WORK TO COMPLETE:
Using the news report on the new strategy for Afghanistan and Pakistan that appears below, answer these questions briefly.
1. In which building was the strategy announced on March 27, 2009?
2. How many more military troops did President Obama order into Afghanistan?
3. With what two words did Mr. Obama describe the situation in the region?

[TEXT UNDER STUDY — start]

Obama On Al Qaeda: Defeat And Dismantle

President Barack Obama, accompanied by Secretary of State Hillary Rodham Clinton, announces a new comprehensive new strategy for Afghanistan and Pakistan, Friday, March 27, 2009, in the Eisenhower Executive Office Building on the White House campus in Washington.(AP Photo/Ron Edmonds) AP

President Barack Obama on Friday ordered 4,000 more military troops into Afghanistan, vowing to "disrupt, dismantle and defeat" the terrorist al Qaeda network in Afghanistan and neighboring Pakistan.

In a war that still has no end in sight, Mr. Obama said the fresh infusion of U.S. forces is designed to bolster the Afghan army and turn up the heat on terrorists that he said are plotting new attacks against Americans. The plan takes aim at terrorist havens in Pakistan and challenges the government there and in Afghanistan to show more results.

Mr. Obama called the situation in the region "increasingly perilous" more than seven years after the Taliban was removed from power in Afghanistan.

"If the Afghanistan government falls to the Taliban or allows al Qaeda to go unchallenged," Mr. Obama said, "that country will again be a base for terrorists."

[TEXT UNDER STUDY — finish]
[THE DATA — start]

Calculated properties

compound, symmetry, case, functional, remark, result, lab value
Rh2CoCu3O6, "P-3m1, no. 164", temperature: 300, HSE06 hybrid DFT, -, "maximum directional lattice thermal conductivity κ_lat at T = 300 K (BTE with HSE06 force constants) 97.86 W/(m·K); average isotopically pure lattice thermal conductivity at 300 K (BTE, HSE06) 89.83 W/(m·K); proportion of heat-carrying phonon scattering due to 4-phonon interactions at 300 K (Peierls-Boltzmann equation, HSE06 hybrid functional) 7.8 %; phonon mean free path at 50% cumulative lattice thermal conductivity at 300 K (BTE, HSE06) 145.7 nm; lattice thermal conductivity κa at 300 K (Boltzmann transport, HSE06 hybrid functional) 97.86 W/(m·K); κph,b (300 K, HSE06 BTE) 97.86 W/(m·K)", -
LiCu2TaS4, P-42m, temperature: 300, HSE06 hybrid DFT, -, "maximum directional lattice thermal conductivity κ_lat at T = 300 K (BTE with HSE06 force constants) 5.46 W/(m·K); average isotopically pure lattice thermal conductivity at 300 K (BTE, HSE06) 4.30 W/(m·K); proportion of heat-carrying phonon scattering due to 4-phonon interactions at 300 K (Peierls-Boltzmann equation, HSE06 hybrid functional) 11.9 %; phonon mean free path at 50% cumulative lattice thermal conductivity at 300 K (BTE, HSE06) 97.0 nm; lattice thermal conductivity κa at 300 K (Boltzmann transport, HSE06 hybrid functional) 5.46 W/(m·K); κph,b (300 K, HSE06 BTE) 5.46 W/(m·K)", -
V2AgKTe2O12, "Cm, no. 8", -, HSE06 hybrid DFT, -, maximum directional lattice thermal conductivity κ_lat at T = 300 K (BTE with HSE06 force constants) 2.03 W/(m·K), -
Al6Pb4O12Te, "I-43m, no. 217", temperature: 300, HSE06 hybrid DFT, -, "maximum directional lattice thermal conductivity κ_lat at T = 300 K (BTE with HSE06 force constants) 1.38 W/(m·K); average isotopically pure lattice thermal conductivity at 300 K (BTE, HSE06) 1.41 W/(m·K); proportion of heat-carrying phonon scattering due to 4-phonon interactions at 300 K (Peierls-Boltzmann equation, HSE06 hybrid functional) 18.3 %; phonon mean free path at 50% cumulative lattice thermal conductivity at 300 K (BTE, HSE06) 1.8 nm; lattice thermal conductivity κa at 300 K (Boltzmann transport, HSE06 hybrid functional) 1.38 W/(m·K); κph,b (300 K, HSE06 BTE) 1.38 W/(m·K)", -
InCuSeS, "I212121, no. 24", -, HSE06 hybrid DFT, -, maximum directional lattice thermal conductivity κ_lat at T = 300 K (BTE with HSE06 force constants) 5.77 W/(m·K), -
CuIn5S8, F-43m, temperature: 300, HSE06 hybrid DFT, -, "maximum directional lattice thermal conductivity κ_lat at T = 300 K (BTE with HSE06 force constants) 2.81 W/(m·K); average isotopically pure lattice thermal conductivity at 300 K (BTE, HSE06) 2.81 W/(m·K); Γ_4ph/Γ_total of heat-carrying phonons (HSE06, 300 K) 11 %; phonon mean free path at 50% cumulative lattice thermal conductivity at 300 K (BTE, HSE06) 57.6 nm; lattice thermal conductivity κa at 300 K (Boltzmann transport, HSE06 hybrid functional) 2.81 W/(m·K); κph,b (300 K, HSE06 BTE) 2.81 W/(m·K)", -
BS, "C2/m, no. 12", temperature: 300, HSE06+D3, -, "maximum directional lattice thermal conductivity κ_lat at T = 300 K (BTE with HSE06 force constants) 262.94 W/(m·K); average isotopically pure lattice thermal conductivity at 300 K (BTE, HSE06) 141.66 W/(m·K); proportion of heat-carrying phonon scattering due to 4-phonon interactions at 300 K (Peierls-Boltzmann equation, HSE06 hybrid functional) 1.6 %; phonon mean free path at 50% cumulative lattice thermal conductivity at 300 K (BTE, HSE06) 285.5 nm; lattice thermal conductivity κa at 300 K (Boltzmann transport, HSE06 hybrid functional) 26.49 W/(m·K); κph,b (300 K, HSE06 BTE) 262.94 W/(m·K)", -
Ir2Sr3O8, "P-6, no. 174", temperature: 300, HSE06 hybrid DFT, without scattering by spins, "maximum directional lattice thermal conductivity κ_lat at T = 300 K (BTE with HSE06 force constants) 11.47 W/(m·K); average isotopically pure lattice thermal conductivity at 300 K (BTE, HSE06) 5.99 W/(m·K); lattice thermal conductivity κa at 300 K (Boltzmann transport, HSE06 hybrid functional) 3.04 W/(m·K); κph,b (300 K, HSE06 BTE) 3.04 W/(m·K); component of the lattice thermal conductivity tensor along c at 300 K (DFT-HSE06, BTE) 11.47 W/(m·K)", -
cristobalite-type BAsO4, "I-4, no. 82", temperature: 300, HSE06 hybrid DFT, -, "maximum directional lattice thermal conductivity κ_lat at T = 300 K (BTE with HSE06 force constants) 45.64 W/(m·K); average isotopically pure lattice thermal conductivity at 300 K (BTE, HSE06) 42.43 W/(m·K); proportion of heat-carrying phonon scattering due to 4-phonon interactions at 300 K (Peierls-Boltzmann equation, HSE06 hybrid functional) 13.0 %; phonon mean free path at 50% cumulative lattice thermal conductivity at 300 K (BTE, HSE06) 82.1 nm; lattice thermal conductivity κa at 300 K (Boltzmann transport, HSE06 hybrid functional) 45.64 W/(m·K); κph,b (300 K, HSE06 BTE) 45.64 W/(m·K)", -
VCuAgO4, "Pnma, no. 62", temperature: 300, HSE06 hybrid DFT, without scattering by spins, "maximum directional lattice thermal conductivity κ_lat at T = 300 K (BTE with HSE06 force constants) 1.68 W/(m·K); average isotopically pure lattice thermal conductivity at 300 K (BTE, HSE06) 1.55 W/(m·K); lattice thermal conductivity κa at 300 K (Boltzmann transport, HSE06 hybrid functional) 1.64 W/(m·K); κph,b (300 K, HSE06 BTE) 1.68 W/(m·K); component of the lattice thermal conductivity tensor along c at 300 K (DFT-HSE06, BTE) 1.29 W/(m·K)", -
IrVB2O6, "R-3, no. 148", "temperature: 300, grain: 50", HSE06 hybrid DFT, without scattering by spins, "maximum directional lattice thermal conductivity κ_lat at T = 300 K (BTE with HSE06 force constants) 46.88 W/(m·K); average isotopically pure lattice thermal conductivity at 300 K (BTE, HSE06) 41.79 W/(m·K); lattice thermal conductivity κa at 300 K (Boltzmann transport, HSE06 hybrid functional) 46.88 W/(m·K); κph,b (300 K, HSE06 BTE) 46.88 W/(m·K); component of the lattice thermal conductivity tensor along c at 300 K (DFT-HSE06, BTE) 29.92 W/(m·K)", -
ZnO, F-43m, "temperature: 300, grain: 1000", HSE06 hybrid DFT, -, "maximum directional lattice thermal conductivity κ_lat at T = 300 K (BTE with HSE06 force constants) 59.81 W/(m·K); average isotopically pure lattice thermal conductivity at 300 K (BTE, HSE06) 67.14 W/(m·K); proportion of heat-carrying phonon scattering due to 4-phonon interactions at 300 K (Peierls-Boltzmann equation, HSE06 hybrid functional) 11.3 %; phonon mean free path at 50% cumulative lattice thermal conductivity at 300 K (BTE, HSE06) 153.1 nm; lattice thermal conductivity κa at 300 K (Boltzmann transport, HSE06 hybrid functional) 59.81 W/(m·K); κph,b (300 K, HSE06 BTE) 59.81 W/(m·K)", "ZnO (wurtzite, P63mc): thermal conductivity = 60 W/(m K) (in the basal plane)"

[THE DATA — finish]
[THE DATA — start]

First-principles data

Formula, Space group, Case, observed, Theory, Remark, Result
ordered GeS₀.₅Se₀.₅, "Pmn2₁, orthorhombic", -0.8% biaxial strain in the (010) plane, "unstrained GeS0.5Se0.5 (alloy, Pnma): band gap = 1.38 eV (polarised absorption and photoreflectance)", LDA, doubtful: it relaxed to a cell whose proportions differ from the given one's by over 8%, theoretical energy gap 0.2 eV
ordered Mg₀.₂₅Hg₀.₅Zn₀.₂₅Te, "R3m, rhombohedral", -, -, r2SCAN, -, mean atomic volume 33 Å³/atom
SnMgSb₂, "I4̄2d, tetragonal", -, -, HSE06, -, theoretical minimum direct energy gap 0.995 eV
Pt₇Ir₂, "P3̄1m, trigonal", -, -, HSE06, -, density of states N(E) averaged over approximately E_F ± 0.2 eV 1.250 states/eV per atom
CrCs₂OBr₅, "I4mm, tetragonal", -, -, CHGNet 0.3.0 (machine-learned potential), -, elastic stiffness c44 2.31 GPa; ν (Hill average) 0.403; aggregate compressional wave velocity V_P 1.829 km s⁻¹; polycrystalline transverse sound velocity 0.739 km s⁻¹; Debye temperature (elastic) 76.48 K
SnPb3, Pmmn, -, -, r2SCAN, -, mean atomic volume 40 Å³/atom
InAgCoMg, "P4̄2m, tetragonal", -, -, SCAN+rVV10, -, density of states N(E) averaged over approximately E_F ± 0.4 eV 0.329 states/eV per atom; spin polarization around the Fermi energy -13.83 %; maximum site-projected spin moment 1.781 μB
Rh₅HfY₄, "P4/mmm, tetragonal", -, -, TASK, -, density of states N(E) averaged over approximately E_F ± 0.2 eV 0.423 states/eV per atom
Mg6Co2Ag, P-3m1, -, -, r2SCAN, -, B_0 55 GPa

[THE DATA — finish]
[THE DATA — start]

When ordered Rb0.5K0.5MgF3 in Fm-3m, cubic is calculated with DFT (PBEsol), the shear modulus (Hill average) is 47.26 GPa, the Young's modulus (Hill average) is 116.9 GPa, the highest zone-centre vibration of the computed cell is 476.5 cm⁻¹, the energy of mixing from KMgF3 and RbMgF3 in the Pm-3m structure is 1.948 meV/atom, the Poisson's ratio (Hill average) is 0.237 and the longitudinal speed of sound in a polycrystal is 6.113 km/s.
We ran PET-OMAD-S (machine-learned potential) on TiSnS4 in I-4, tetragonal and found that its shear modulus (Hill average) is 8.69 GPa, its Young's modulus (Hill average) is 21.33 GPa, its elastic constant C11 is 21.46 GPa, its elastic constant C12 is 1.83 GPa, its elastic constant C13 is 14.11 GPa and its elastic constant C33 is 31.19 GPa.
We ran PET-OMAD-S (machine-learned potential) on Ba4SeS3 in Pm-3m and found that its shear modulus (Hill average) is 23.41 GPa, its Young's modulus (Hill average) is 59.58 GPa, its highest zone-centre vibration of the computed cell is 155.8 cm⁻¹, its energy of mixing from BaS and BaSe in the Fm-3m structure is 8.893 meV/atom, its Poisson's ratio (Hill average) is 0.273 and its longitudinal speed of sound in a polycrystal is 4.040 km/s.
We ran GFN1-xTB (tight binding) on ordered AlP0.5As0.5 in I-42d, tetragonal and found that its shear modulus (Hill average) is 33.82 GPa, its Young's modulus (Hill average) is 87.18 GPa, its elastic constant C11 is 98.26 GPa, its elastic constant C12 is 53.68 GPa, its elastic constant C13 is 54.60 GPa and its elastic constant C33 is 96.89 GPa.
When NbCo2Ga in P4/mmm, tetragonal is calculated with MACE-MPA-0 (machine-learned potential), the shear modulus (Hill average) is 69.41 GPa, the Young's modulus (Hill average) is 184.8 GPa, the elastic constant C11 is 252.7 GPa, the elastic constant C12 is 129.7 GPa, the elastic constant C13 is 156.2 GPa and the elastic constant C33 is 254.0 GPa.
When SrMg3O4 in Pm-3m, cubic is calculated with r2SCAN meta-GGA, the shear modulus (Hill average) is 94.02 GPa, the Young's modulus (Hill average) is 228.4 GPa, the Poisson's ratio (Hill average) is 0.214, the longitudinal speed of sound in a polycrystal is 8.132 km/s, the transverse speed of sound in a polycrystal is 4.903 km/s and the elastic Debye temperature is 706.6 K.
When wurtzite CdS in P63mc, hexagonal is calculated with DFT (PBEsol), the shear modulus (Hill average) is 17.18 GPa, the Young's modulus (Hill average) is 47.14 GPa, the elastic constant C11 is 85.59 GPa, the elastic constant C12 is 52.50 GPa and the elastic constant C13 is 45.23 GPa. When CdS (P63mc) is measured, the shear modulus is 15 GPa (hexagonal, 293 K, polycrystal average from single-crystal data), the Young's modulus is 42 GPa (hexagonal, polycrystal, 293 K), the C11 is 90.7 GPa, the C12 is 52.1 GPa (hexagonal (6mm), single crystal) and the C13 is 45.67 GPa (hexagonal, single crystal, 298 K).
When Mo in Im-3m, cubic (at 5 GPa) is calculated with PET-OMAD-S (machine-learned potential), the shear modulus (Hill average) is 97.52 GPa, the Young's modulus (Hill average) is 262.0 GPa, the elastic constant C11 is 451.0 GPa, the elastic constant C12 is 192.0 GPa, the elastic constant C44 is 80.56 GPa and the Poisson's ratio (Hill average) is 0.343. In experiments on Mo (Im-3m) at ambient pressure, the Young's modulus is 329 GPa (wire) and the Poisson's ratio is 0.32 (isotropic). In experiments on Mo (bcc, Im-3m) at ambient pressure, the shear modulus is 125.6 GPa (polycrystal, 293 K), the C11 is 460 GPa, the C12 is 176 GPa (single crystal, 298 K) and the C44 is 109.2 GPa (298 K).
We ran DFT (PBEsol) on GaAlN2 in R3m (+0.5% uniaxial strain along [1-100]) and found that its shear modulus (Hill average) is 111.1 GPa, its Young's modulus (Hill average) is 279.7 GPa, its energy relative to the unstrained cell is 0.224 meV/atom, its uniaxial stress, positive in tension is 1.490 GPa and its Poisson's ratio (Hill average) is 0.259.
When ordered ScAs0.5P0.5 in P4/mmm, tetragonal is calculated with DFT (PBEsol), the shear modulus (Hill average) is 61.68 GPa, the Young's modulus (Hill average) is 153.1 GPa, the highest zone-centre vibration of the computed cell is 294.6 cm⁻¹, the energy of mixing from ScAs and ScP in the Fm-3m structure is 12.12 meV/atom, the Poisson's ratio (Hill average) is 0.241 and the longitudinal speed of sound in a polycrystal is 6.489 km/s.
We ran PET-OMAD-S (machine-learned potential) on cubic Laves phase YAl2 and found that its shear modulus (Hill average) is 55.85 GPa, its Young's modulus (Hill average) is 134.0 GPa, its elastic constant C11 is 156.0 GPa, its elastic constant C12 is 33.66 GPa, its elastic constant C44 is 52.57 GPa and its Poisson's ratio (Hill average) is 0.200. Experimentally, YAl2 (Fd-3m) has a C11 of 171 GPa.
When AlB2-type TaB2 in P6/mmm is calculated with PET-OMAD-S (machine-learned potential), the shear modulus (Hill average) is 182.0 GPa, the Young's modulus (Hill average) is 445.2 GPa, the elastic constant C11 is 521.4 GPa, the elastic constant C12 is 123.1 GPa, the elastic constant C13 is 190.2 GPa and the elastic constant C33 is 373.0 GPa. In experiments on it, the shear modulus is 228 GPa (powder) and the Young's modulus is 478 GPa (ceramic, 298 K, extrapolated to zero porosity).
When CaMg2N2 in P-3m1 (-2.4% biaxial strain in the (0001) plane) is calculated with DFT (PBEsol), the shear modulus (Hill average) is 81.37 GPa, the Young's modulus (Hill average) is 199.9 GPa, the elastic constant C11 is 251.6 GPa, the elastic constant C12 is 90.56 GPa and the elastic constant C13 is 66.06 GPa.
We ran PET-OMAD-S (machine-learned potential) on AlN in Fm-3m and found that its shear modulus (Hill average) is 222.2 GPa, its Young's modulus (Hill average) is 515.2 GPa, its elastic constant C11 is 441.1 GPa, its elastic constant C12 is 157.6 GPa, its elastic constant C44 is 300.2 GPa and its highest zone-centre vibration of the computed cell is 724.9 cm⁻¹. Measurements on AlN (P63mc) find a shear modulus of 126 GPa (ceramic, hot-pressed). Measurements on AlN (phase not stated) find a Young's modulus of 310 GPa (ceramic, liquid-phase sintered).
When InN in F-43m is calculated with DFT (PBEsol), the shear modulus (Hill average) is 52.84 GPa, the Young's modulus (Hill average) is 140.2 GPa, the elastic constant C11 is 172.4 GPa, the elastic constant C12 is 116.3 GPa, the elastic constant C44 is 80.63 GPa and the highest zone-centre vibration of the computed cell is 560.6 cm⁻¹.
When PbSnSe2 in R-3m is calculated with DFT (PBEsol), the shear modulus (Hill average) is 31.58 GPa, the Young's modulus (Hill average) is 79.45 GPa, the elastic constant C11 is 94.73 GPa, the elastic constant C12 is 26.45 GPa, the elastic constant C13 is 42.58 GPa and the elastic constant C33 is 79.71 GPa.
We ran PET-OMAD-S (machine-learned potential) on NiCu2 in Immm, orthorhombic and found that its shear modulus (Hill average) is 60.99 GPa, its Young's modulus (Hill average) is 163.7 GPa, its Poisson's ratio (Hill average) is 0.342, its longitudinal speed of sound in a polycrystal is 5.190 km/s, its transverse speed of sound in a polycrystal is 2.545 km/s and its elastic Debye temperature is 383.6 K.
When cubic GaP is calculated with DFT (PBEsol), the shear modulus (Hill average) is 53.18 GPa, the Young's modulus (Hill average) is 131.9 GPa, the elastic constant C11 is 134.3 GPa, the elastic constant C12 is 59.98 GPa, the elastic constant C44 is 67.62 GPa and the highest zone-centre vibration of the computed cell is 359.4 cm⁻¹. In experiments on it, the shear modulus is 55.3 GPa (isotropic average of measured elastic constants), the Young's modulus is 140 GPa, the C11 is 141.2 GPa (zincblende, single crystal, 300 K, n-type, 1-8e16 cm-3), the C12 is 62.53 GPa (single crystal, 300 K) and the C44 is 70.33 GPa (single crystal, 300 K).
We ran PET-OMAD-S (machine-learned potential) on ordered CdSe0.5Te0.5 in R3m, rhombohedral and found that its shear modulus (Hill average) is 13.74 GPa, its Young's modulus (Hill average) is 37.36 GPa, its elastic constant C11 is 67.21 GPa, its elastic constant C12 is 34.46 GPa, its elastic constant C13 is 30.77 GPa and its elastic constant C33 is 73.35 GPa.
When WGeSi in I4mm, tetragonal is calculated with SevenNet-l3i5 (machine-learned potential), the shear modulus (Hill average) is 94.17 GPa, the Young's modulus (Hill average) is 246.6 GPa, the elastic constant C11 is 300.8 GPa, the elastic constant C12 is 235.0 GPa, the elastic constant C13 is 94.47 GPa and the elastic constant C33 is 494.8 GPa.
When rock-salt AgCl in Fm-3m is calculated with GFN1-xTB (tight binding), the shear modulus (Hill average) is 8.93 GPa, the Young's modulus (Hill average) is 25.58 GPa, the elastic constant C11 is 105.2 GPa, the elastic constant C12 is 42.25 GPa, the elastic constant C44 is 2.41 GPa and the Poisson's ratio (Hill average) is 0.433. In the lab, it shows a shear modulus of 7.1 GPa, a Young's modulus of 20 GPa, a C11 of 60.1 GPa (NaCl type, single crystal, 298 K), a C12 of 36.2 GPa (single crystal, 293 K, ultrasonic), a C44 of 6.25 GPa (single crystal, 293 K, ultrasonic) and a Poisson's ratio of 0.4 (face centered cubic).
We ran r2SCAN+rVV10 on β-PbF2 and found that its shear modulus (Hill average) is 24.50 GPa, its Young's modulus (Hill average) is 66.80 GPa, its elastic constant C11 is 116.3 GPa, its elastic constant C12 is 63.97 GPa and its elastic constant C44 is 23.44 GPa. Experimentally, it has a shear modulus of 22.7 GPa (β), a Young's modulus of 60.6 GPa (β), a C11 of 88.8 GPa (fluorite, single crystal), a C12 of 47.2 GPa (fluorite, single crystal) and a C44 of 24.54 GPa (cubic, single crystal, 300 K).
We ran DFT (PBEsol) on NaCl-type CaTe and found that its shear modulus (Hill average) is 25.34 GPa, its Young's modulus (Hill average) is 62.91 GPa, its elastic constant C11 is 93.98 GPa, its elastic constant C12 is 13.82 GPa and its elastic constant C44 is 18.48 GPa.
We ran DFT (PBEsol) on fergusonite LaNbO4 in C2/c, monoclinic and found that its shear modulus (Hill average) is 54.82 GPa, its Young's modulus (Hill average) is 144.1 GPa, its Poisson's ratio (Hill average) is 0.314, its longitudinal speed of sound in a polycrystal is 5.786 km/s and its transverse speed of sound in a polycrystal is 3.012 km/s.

[THE DATA — finish]

ANSWER TO THIS TASK:
1. The Eisenhower Executive Office Building
2. 4,000
3. "increasingly perilous"